Thank you, Madam Chair.
Welcome to all of you.
Ms. Tolley, as you mentioned, we visited your reserve. We heard important testimony about a young aboriginal woman who disappeared a year and a half earlier. Whether there's one or 29, as Ms. Wheelton said, or 80 like in Manitoba, it's just as important. I always say that among white people, when there's a death, it makes the headlines and everything is done to find the guilty party. Unfortunately, it seems that the government doesn't want to do anything when it comes to aboriginal communities.
In the document produced by the Sisters in Spirit initiative, we see 582 cases listed. Today there are more than 600 and that includes two people who were killed two weeks ago in Vancouver. Here again, nothing is being done. That's absolutely unacceptable. A few weeks ago, a person came to meet us here. The recommendation was more or less what the chief just said, namely that we have to listen to the community rather than allow the government to impose rules that do not apply to that community or do not reflect it completely. Such a way of doing things does not lead to attaining the desired objectives.
The Sisters in Spirit initiative conducted surveys in the community. These people managed to list each case. I was told that in Vancouver, a few weeks ago, they had come up with 18 and that dozens of police officers had worked on these cases but they had put an end to the investigation because they were not achieving their goals. They could have worked with the people from Sisters in Spirit, who probably had relevant information on each of these files.
That said, a few weeks ago we received someone who told us that this had to be done in the community, that history, culture and education were important, as Ms. Pate mentioned.

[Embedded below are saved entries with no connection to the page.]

Calculated properties

r2SCAN+rVV10 predicts that KRbGeSe₂S in C2/m has an electrons per atom (filled shells, Rb 4p) of 6.0, a band centre from the valence band top (filled shells, Rb 4p) of -10.16 eV, an electrons per atom (filled shells, K 3p) of 6.0, a band centre from the valence band top (filled shells, K 3p) of -13.00 eV, an electrons per atom (filled shells, Ge 4s) of 1.2 and a band centre from the valence band top (filled shells, Ge 4s) of -9.37 eV.
DFT (r2SCAN) predicts that RuPr₂NaO₆ in P2₁/c has a bulk modulus of 123 GPa.
DFT (r2SCAN) gives Ag₆MgGe in P4/mmm a mean Bader charge (Mg) of 1.56 e, a mean Bader charge (Ag) of -0.25 e and a mean Bader charge (Ge) of -0.05 e.
r2SCAN+rVV10 gives C₁₅H₂₁Br₃ in R3 an electron mass (in the ab plane) of 7.6 m_e and an electron mass (along c) of 2.0 m_e.
DFT (r2SCAN) predicts that Ba4ZnIn3 in P4/mmm has a nearest neighbours (Ba–Zn) of 3.60 Å and a nearest neighbours (Ba–In) of 3.67 Å.
r2SCAN+U predicts that Mg30ZnNiO32 in P4/mmm has a gap slope with pressure of 10.0 meV/GPa, a calculated gap slope with log volume of -1.69 eV and a hydrostatic bulk modulus of 169 GPa.
r2SCAN+rVV10 gives Nd₂TeS₂ in P3̄m1 a band centre from the valence band top (filled shells, S 3p) of -2.40 eV.
DFT (r2SCAN) predicts that AlCuLaGe₂ in I4̄m2 has a mean Bader basin volume (La) of 22.4 Å³, a mean Bader basin volume (Cu) of 15.5 Å³, a mean Bader basin volume (Al) of 8.9 Å³ and a mean Bader basin volume (Ge) of 24.9 Å³.
r2SCAN+rVV10 predicts that PaTlBr₆ in R3̄ has a nearest neighbours (Pa–Br) of 2.71 Å and a nearest neighbours (Tl–Br) of 3.28 Å.
DFT (r2SCAN) gives ZrCaCsF₇ in Cmcm a nearest neighbours (Zr–F) of 2.03 Å, a nearest neighbours (Ca–F) of 2.27 Å and a nearest neighbours (Cs–F) of 3.05 Å.
r2SCAN+rVV10 predicts that Pb₂Tl₂Te₃ in C2/m has a mean Bader basin volume (Tl) of 33.5 Å³, a mean Bader basin volume (Pb) of 30.1 Å³ and a mean Bader basin volume (Te) of 39.9 Å³.
DFT (r2SCAN) gives Na₂GePoO₆ in P3̄1c a distance to the next valence band of 0.00 eV.
DFT (r2SCAN) gives SnY₆P₂S₃ in C2/m an elastic constant (C11) of 177 GPa, an elastic constant (C12) of 34.1 GPa, an elastic constant (C13) of 30.8 GPa, an elastic constant (C22) of 140 GPa, an elastic constant (C23) of 71.8 GPa and an elastic constant (C33) of 148 GPa.
hybrid DFT (HSE06) predicts that InBrF2 in C2/m has a calculated band gap of 4.14 eV.
DFT (r2SCAN) gives AlCu₂Mg₃La₂ in Cm a field gradient Vzz (Al) of 1.09 ×10²¹ V/m², a field gradient's asymmetry (Al) of 0.02, a quadrupole coupling size (Al) of 3.87 MHz and a highest NQR line (Al) of 1.16 MHz.
r2SCAN+SOC predicts that Co₃MnTi₂ in P3̄m1 has a spin magnetisation of 0.91 T.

Q: What does DFT (PBE) give for Cu2InScO4 (No. 164) (remark: doubtful)?
A: The static dielectric constant κ is 11.9.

According to GAM, TiTa3V8 [#156] has an electronic DOS in a window of about ±0.4 eV centered on the Fermi energy of 1.383 states/eV per atom.

According to r²SCAN+D3(BJ)-ATM, a neutral Na_{Bi} center in Na2AcBiSe4 [#10] (32-atom cell, μ_i = μ_i(pure element)) has a defect formation enthalpy ΔH_f of 1.04 eV.

According to DFT (LDA), a sheet of ZrS2 [#166] (2 monolayers) has a cleavage energy E_cl of 0.16 J/m2.

At the DFT (r2SCAN) level, a Cl_{O} center (site 2 of 2) in V3MoO6 [#146] (1-in-24 replacement) (remark: doubtful) shows a length of lattice vector a of 5.031 Å, a length of lattice vector c of 14.44 Å, an average distance from the dopant site to its 4 nearest neighbors of 2.306 Å and an atomic volume change ΔΩ/Ω_0 of 2.907 %.

According to PBEsol+DMFT, a Pt_{Ni} center (14-fold site) in Ni2Ge [#194] (1-in-24 replacement) has a maximum PM-phase persistent d-shell moment of 0.110 μB and an instantaneous d-shell moment (maximum over sites) of 1.002 μB.

At the PET-OMat-S (machine-learned potential) level, Ag substituting for Pt in Fe2Pt [Fd-3m] (1 in 8) shows a substitutional energy of 1.03 eV.

According to MACE-MPA-0 (machine-learned potential), ScCoCuIn [#216] has a polycrystalline longitudinal sound velocity of 4.685 km s⁻¹, a transverse wave speed c_T in a polycrystalline solid of 2.379 km s⁻¹ and a θ_D^el of 316.7 K.

According to rVV10, In substituting for Pt (site 3 of 3) in VPt3Se5Te3 [P3m1] (1 in 9) has an electronic DOS in a window of about ±0.4 eV centered on the Fermi energy of 0.484 states/eV per atom, a spin polarisation near the Fermi level of 38.50 %, a total magnetic moment per cell of 4.24 μB and a maximum local spin moment of 1.678 μB.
rhombohedral InNa₃Cl₆ (space group R3̄, no. 148), tellurium on the chlorine site, 1/18 substitution by LDA -> net spin moment of the cell 1 μB, largest spin moment on one atom 0.802 μB
Mg2SiO4 (space group Fd-3m), Zn substituting for Si, 1 in 8 by LDA+U -> net spin moment of the cell 2 μB, largest spin moment on one atom 0.269 μB
orthorhombic Cs₄H₃Br (space group Pmmm, no. 47), neutral cesium vacancy (site 1 of 3), 32 atoms per supercell by PBEsol -> net spin moment of the cell 1 μB, largest spin moment on one atom 0.130 μB
cubic Fe₄ZnMnO₈ (space group F4̄3m, no. 216), cadmium on the iron site, 1/8 substitution by r²SCAN+rVV10 -> net spin moment of the cell 44 μB, largest spin moment on one atom 4.184 μB
scheelite-type VYO₄, germanium on the vanadium site, 1/4 substitution by PBEsol -> net spin moment of the cell 1 μB, largest spin moment on one atom 0.117 μB
hexagonal CuCNS (space group P6₃mc, no. 186), bismuth on the sulfur site, 1/8 substitution by r2SCAN (remark: doubtful) -> net spin moment of the cell 0.188 μB, largest spin moment on one atom 0.021 μB
trigonal Ti₃HfSi₂C₆ (space group P3m1, no. 156), tantalum on the hafnium site, 1/4 substitution by r²SCAN+D3(BJ)-ATM -> net spin moment of the cell 1 μB, largest spin moment on one atom 0.055 μB
trigonal AlFeNaH₆ (space group P312, no. 149), neutral sodium vacancy, 72 atoms per supercell by r²SCAN+rVV10 -> net spin moment of the cell 1 μB, largest spin moment on one atom 0.145 μB
monoclinic PdSO₄ (space group C2/c, no. 15), arsenic on the oxygen site (site 2 of 2), 1/32 substitution by mTASK -> net spin moment of the cell 1.002 μB, largest spin moment on one atom 0.427 μB
tetragonal Mg₃BN₃ (space group P4/mmm, no. 123), silicon on the nitrogen site (6-fold site), 1/24 substitution by mBJ (remark: doubtful: the moment doesn't fit the electron count, so bands are partly filled on this k-mesh) -> net spin moment of the cell 1.216 μB, largest spin moment on one atom 0.288 μB
Cs2CoSiO4 (space group Cmc21), B substituting for Si, 1 in 4 by r2SCAN -> net spin moment of the cell 13 μB, largest spin moment on one atom 2.726 μB
tetragonal VLaO₄ (space group I4₁/amd, no. 141), tungsten on the vanadium site, x_W = 25% by TASK -> net spin moment of the cell 1 μB, largest spin moment on one atom 0.329 μB
wolframite-type TaScO₄, platinum on the scandium site, x_Pt = 25% by PBEsol -> net spin moment of the cell 0.969 μB, largest spin moment on one atom 0.473 μB
BaMg2MnSe4 (space group P21/m), neutral Se vacancy (next to 4 Mg), 32-atom cell by PBEsol -> net spin moment of the cell 0.003 μB, largest spin moment on one atom 3.851 μB
Sr3NiPtO6 (space group R-3c), neutral F interstitial, 44-atom cell by r2SCAN -> net spin moment of the cell 8.999 μB, largest spin moment on one atom 1.717 μB
AgSe2NbO7 (space group Cmcm), Ga substituting for Se, 1 in 8 by rVV10 -> net spin moment of the cell 1 μB, largest spin moment on one atom 0.256 μB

[DFT (r2SCAN)] cubic intermetallic MgCuAgAu in F-43m: minimum Cu–Ag interatomic distance = 2.74 angstrom, minimum Mg–Ag interatomic distance = 2.74 angstrom, minimum Mg–Au interatomic distance = 2.74 angstrom
[r2SCAN+rVV10] orthorhombic RbTlPdBr4 (rubidium thallium palladium bromide) in Pmmm: palladium 4d band centre (filled states only, valence band top at zero) = -1.60 eV, bromine 4p occupation number per atom = 5.4, bromine 4p band centre (filled states only, valence band top at zero) = -2.03 eV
DFT results

Crystal, Method, Areal energy density of the interface [J m-2]
ZnO (0001) contacted by LaCu2, r2SCAN, -3.65
SiGe (100) contacted by ScRh, r2SCAN, 0.47
4H-SiC (000-1) contacted by Ti5Sn3, r2SCAN, 1.40
ZnO (10-10) contacted by WGe2, r2SCAN, 1.62
Ni2B on β-Ga2O3(001), r2SCAN, 1.95
SiGe (110) contacted by YPb3, r2SCAN, 0.24
ZrGa on InGaP2(001), r2SCAN, -0.54
Si (111) contacted by AgZn, r2SCAN, 0.84
AlGaN2 (10-10) contacted by TiNi, r2SCAN, -0.42
O-terminated diamond (111) contacted by V, r2SCAN, -6.46
H-terminated diamond (110) contacted by NbC, r2SCAN, 1.16
CdS (000-1) contacted by VB2, r2SCAN, 0.69
"Si (111) contacted by La5Si3, with Se segregated at the interface", r2SCAN, -0.82
Cd2SeTe (001) contacted by Ti, r2SCAN, -0.76
AlN (10-10) contacted by RhSi, r2SCAN, 2.08
"Si (111) contacted by MoSi2, with Be segregated at the interface", r2SCAN, 1.73
3C-SiC (100) contacted by W, r2SCAN, 2.38
GaN (0001) contacted by TiTe, r2SCAN, -0.93
In2AsP (110) contacted by TiNi3, r2SCAN, 1.06
SiGe (100) contacted by ZrAg, r2SCAN, -1.19
ZnO (10-10) contacted by PdH, r2SCAN, 0.69
InAs (100) contacted by α-FeSi2, r2SCAN, 1.97
3C-SiC (100) contacted by Pd2Si, r2SCAN, 1.59
AlAs (001) contacted by AuCu, r2SCAN, 0.65
6H-SiC (0001) contacted by Lu5Si3, r2SCAN, 1.50
Si (111) contacted by VPd2, r2SCAN, -1.46
Ge (111) contacted by CoSi, r2SCAN, 1.55
AlP (001) contacted by Mg2Au, r2SCAN, 0.69
α-Ga2O3 (0001) contacted by RuZn3, r2SCAN, 0.60
GaN (000-1) contacted by ZrGe2, r2SCAN, 1.00
InAlAs2 (001) contacted by TiGe2, r2SCAN, 1.02
CdSe (0001) contacted by W, r2SCAN, 1.81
Calculated properties

| Compound | System | Method | Remark | Change in the electron barrier on polarization switching (pointing away from the electrode minus toward it) [eV] |
|---|---|---|---|---|
| shorted capacitor of wurtzite Al0.67Sc0.33N (0001) on Pt(111) and under Ti-ended TiN(111) | 8 cation planes thick, ordered alloy with zigzag chains of the rarer cation, fcc Pt and rock-salt TiN strained to fit the film, abrupt single-domain model, at the top electrode | PBEsol on r²SCAN+rVV10 geometries | the same calculation in r2SCAN+rVV10 missed its lab check; the top electrode is strained by up to 5.6%; includes any change in the interface's bonding | -0.90 |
Calculated properties

formula; system; method; remark; defect formation energy for electrons exchanged with the electrode Fermi level, with respect to F2 and O2 molecules [eV]
F on O's site in a stack of monoclinic HfO2(010) between TiN(001) electrodes with 7.5 more O per nm²; 10.0 Å from the electrode's outer plane at interface 1, in the monoclinic HfO2, at a site bonded to 3 Hf, 9.4×10¹³ per cm²; HSE; "one site in one model; not checked against measurements"; -0.10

Simulation summary

Crystal & Symmetry & Case & Theory & Remark & Result & observed \\
\hline
Ru5Cu & P-62m & - & r²SCAN+SOC & - & near-Fermi-level density of states (DOS, window half-width ≈ 0.2 eV) 0.840 states/eV per atom & - \\
CsK$_2$At$_3$ & No. 164 & - & DFT (PBEsol) & - & atomic volume 50.4 Å3/atom & - \\
Sn$_2$HfGeP$_4$ & No. 8 & - & DFT (r2SCAN) & doubtful & hole eff. mass (directional harmonic avg.) 0.873 mₑ & - \\
double perovskite Ba2ScTaO6 & Fm-3m & - & RS-DDH & - & calculated energy band gap 5.21 eV & band gap = 4.66 eV (powder, diffuse reflectance) \\
Rb$_2$TeO$_2$F$_4$ & No. 12 & - & DFT (PBEsol) & - & atomic volume 17.1 Å3/atom & - \\
BaPtSeO$_6$ & No. 149 & - & r²SCAN+D3(BJ) & doubtful & hole eff. mass (directional harmonic avg.) 5.445 mₑ & - \\
barium tetrafluorostannate & No. 38 & same cell size and shape as BaGeF$_4$ & DFT (PBEsol) & - & static k value 10.7 & - \\
La$_2$Cu$_2$GeZn & No. 187 & - & HSEsol & - & calculated energy band gap 0.00 eV & - \\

First-principles data

## BaRh2F12 (P-1)
r²SCAN+rVV10 results
conduction-band effective mass: 21.00 m_0

## SrMgSn2 (Pnma)
r2SCAN results
E_form: -0.47 eV per atom

## Ba4AsTe2Cl (P2/m)
r²SCAN+rVV10 results
volume: 39.4 A^3/atom

## SiO2 (C2/c)
r2SCAN results
effective hole mass parallel to b: 3.2 m_0
effective hole mass along a direction 18° from the a axis: 3.2 m_0
m_h* (18° from c*): 9.4 m_0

Simulation summary

TlAsO3 [R-3, #148], (0001) surface plane | DD-RSH-CAM, with the vacuum from r2SCAN+rVV10 | electron affinity (EA) from the DD-RSH-CAM hybrid functional: 1.56 eV | ionisation potential of the most stable crystal face calculated with DD-RSH-CAM: 5.63 eV
CaSnI4 [C2/m], (100) surface | DD-RSH-CAM, with the vacuum from r2SCAN+rVV10 | electron affinity (EA) from the DD-RSH-CAM hybrid functional: 3.01 eV | ionisation potential of the most stable crystal face calculated with DD-RSH-CAM: 6.21 eV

[vdW-DF-cx] ordered TiPtSi0.5Ge0.5 (#115) (remark: doubtful: it includes the strain energy of another functional's geometry): E_mix (ref. TiPtGe and TiPtSi, both F-43m) = -1.484 meV per atom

DFT results

| Compound | Symmetry | Case | Theory | Computed smallest valence-to-conduction band gap at the same k-point [eV] | expt. |
|---|---|---|---|---|---|
| SrC2-II | - | under uniaxial strain of -3% in the [001] direction, other dimensions fixed | optB88-vdW | 2.246 | - |
| Mg3Ti2O7 | Cmc21 | - | DFT (r2SCAN) | 3.308 | - |
| MgZnGeO4 | Imma | -2% uniaxial strain along [100] | DFT (PBE) | 2.008 | - |
| GaAl2BAs4 | Cm | - | PBE+D3(BJ) | 0.310 | - |
| MgZnCl4 | - | sheet | hybrid DFT (HSE06) | 6.531 | - |
| 4H-ZnS | P63mc | - | DFT (LDA) | 2.169 | band gap = 3.85 eV (4H) |
| RbAgGeF6 | P3m1 | - | HSE06@PBE | 5.082 | - |
| SrCa2F6 | P-3m1 | -1.2% biaxial strain in the (0001) plane | DFT (r2SCAN) | 8.110 | - |
| InGa4AlN6 | P3m1 | - | DFT (PBE) | 1.091 | - |
| Mg2SiO4 | Fd-3m | - | PBE0 | 7.407 | Mg2SiO4 (forsterite, Pnma): optical gap = 7.5 eV (single crystal, onset of absorption, possibly excitonic, band gap may be higher, optical transmission) |
| BaAl2ZrO6 | P21/m | under an applied pressure of 1.5 GPa | rev-vdW-DF2 | 2.570 | - |
| Cd2WMoO8 | P2 | uniaxial strain ε = +1.2% along [001] | PBE+rVV10L | 2.488 | - |
| BaSrTi2O6 | R3m | - | GW (G0W0@PBEsol) | 3.712 | BaSrTi2O6 (alloy, Pm-3m): smallest direct gap = 3.96 eV (film, optical transmittance) |
| MgZnO2 | P3m1 | - | r2SCAN+rVV10 | 2.248 | MgZnO2 (alloy, P63mc): band gap = 4.5 eV (film) |
| Ruddlesden–Popper KLaTiO4 | - | under an applied pressure of 2.5 GPa | AM05 | 2.628 | KLaTiO4 (P4/nmm) at ambient pressure: band gap = 4.09 eV (powder) |
| La4Y2O9 | R3 | under biaxial strain of -0.5% in the (0001) plane | DFT (PBEsol) | 4.054 | - |
| CdZnSn2O6 | R3 | - | DFT (PBE) | 1.172 | - |
| Mo3Se5S | - | sheet, +1.5% biaxial strain in its plane | hybrid DFT (HSE06) | 1.784 | - |
| BaBr2 | Fm-3m | at the lattice parameters of BaCl2 | GW (G0W0@PBE) | 6.898 | - |
| ordered Ge1.5Si1.5N4 | C2 | - | PBE+D3 | 3.120 | - |
| zinc-blende AlP | F-43m | -0.8% biaxial strain in the (111) plane | WC | 3.023 | unstrained AlP (zincblende, F-43m): smallest direct gap = 3.62 eV (300 K, excitonic gap, photoluminescence) |
| low quartz (SiO2) | - | - | hybrid DFT (HSE06) | 7.829 | SiO2 (P42/mnm): optical gap = 8.75 eV (single crystal, 290 K, optical absorption threshold) |
| Ca2PI | R-3m | uniaxial strain ε = +1.2% along [11-20] | GLLB-SC | 3.678 | - |
| In2AlP3 | P3m1 | - | HSEsol | 1.927 | - |
| MoSeTe | P-6m2 | under biaxial strain of +1.2% in the (0001) plane | HSE06@PBE | 1.012 | - |
| Al4P3N | P-43m | - | hybrid DFT (HSE06) | 1.398 | - |
| Ge2ZrSiO6 | Pmm2 | on the lattice of Ge2ZrTiO6 | DFT (PBE) | 2.321 | - |
| AlBNP | P3m1 | at the lattice parameters of GaBNP | DFT (r2SCAN) | 1.557 | - |
| In3AlB2N6 | Cm | under an applied pressure of 2.5 GPa | DFT (PBEsol) | 0.668 | - |
| ZrSiC2 | P3m1 | under biaxial strain of +1.6% in the (0001) plane | HSE06@PBE | 1.747 | - |
| ScAlGa2N4 | R3m | - | DFT (PBE) | 1.999 | - |
| MgCdZn8Se10 | P3m1 | (10-10) in-plane biaxial strain of +3%, no out-of-plane cell relaxation | DFT (PBEsol) | 0.671 | - |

Even within the prisons, something like that needs to be done. So we are talking here about prevention, protection, health and ongoing funding to solve this problem once and for all.
The police should not become the only tool to solve this problem. In fact, it isn't. It cannot solve the problem of poverty in these communities. According to this person—and I'd like to hear your views on this—everything has to be grouped together in cooperation with the main stakeholders. There could be one large envelope. It could be used to solve various problems. It would be done in and by the community. If 16 departments each have an envelope, they all end up reducing it regardless of what they do. To them, this is not important because it's a matter of dollars. The best way to manage and solve these problems would be to hand this over to the community.
What to you think of the idea of a recommendation that would involve everyone and in which a specific amount of money would be set out, as well as the way it would be used, and the way things would be done, not by the government, but by the community?